■ TASK TO CARRY OUT
Your answer should be the lines of the material that include the word "strain".

■ DATA
crystal  space group  system  functional  remark  result
Pd3Co2In2  C2/m  -  MVS  -  spin polarisation near the Fermi level -58.33 %; largest spin moment on one atom 1.946 μB
CoAl6  R-3m  spins alternating (11-20) planes  r²SCAN  -  density of states within about 0.4 eV of the Fermi level 0.453 states/eV per atom; largest spin moment on one atom 0.793 μB
AuFe2MoN  P4/mmm  -  GGA-PBEsol  -  density 11.41 g/cm³; mean distance to the nearest neighbour 2.120 Å; lattice constant a 3.892 Å; lattice constant c 4.020 Å; mean distance from the Mo site to its 2 nearest neighbours 2.010 Å
Bi5S4Si  I4/m  -  BLYP  -  computed band gap 0.00 eV
Ag5NO4Se  P4/nmm  -  MACE-MPA-0 (machine-learned potential)  -  volume 15.4 Å³/atom
V6C3O  R3  -  MS0  -  density of states within about 0.2 eV of the Fermi level 0.464 states/eV per atom
SrAu2S2  P-3m1  -  r²SCAN50  -  computed band gap 2.43 eV
ordered In0.5Al0.5Sb  R3m  -1% isotropic strain within the (0001) plane  r²SCAN  -  strain normal to the (0001) plane 0.546 %
HfO6Sc2Sr  P-6m2  -  PET-OMat-S (machine-learned potential)  without LO-TO splitting  highest zone-center phonon frequency 674 cm-1
CoGa5U  P4/mmm  uniaxial strain ∥ [001]: +3%, transverse dimensions constant  PET-OMat-S (machine-learned potential)  -  energy relative to the unstrained cell 7.749 meV/atom; uniaxial stress, positive in tension 4.523 GPa
NbPt2Se5Te  P3m1  -  LDA  -  density of states within about 0.2 eV of the Fermi level 0.395 states/eV per atom
InMn2Rh3  P4/mmm  +0.8% uniaxial strain along [001]  GGA-PBEsol  -  volume 14.3 Å³/atom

DFT results

formula, space group, case, functional, result, observed
LiN2Nb, "Fdd2, no. 43", -, r2SCAN meta-GGA, magnetic moment per atom 0.00 Bohr magnetons per atom, -
AsLi8Sn, "P-3m1, no. 164", -, DFT (PBE), magnetic moment per atom 0.00 Bohr magnetons per atom, -
Ba2La6O11, "R-3m, no. 166", -, r2SCAN+rVV10, signed distance to the hull of all other phases (positive above) 10 meV atom⁻¹; cohesive energy 6.77 eV per atom, -
BiC3, "R-3m, no. 166", -, r2SCAN+rVV10, average volume per atom 17.5 Å³ per atom, -
Na3NbSe4, "I-43m, no. 217", -, DFT (PBE), formation energy per atom -0.97 eV per atom, -
IrKTe2, "R-3m, no. 166", -, r2SCAN meta-GGA, compression modulus 49 GPa, -
As4S12Si3, "P23, no. 195", -, r2SCAN meta-GGA, average volume per atom 35.9 Å³ per atom, -
BaLaO6RbW, "R3, no. 146", -, r2SCAN meta-GGA, magnetic moment per atom 0.00 Bohr magnetons per atom, -
Cl2O6, "Cc, no. 9", -, r2SCAN+D4, mass density 2.20 g cm⁻³; signed distance to the hull of all other phases (positive above) 225 meV atom⁻¹, -
Be2Ni7Ti3, "R-3m, no. 166", -, r2SCAN meta-GGA, formation energy per atom -0.34 eV per atom, -
Cl4H2N2S3, "C2, no. 5", -, r2SCAN+D4, magnetic moment per atom 0.00 Bohr magnetons per atom, -
Br3NiRb, "P63/mmc, no. 194", -, r2SCAN+U+rVV10, mass density 4.48 g cm⁻³; signed distance to the hull of all other phases (positive above) -24 meV atom⁻¹, -
Ba2Hf3O8, Cmmm, -, r2SCANh, average volume per atom 14.3 Å³ per atom, -
Cu2CoMnS4, I-4, -, r2SCAN meta-GGA, average volume per atom 17.9 Å³ per atom, -
Ge6Lu4Ru7, "Im-3m, no. 229", -, DFT (PBE), calculated energy gap 0.00 eV, -
Ca2Zn2HfN4, R-3m, -, r2SCAN meta-GGA, calculated energy gap 0.97 eV, -
Cl3CsHg, "Pnma, no. 62", -, r2SCAN+rVV10, magnetic moment per atom 0.00 Bohr magnetons per atom, -
Cl6TiV, "Fdd2, no. 43", -, DFT (PBE), calculated energy gap 0.14 eV, -
O2Te, "Pca21, no. 29", -, HSE06 hybrid DFT, calculated energy gap 4.72 eV, "O2Te (P41212): optical gap = 3.69 eV (from a Tauc plot for an indirect gap, at room temperature, by diffuse reflectance, on a powder)"
O4PbTa, "C2/c, no. 15", -, r2SCAN+rVV10, mass density 9.42 g cm⁻³; signed distance to the hull of all other phases (positive above) 4 meV atom⁻¹; cohesive energy 6.17 eV per atom, -
CoF6Rh, "R-3, no. 148", no spin, r2SCAN meta-GGA, shear elastic modulus 53 GPa; modulus of elasticity 130 GPa, -
K2TaBr6, P21/c, -, r2SCAN+rVV10, mass density 4.38 g cm⁻³; signed distance to the hull of all other phases (positive above) 2 meV atom⁻¹; cohesive energy 3.59 eV per atom, -
I8Mn3Na2, "R-3m, no. 166", -, r2SCAN+U, calculated minimum direct band gap 3.20 eV, -
Ac2GeMgO6, "Fm-3m, no. 225", -, HSE06 hybrid DFT, calculated energy gap 5.50 eV, -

We ran DD-PBE0 on HSE06 geometries on a substitutional copper dopant in Si (charge 0, spin 1/2, about Cs symmetry, nucleus: Si with 1 Cu at 2.28 Å and 3 Si at 2.32 to 2.37 Å, 3.8 Å from the atom with the most spin) (remark: not the lowest state that a search found; not HSE06's ground state; may be spin-contaminated; sensitive to the k-mesh; rough, as it's sensitive to the k-mesh; the isotropic part lacks core polarization) and found that its isotropic ²⁹Si hyperfine coupling a is -26.0 MHz and its axial ²⁹Si hyperfine coupling b (A∥ = a + 2b) is -6.68 MHz.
First-principles data

formula & space group & functional & result \\
\hline
Pd2SbTe & P-6m2 & r2SCAN & average volume per atom 21.3 Å3/atom \\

■ RESULT OF THIS EXERCISE
ordered In0.5Al0.5Sb  R3m  -1% isotropic strain within the (0001) plane  r²SCAN  -  strain normal to the (0001) plane 0.546 %
CoGa5U  P4/mmm  uniaxial strain ∥ [001]: +3%, transverse dimensions constant  PET-OMat-S (machine-learned potential)  -  energy relative to the unstrained cell 7.749 meV/atom; uniaxial stress, positive in tension 4.523 GPa
InMn2Rh3  P4/mmm  +0.8% uniaxial strain along [001]  GGA-PBEsol  -  volume 14.3 Å³/atom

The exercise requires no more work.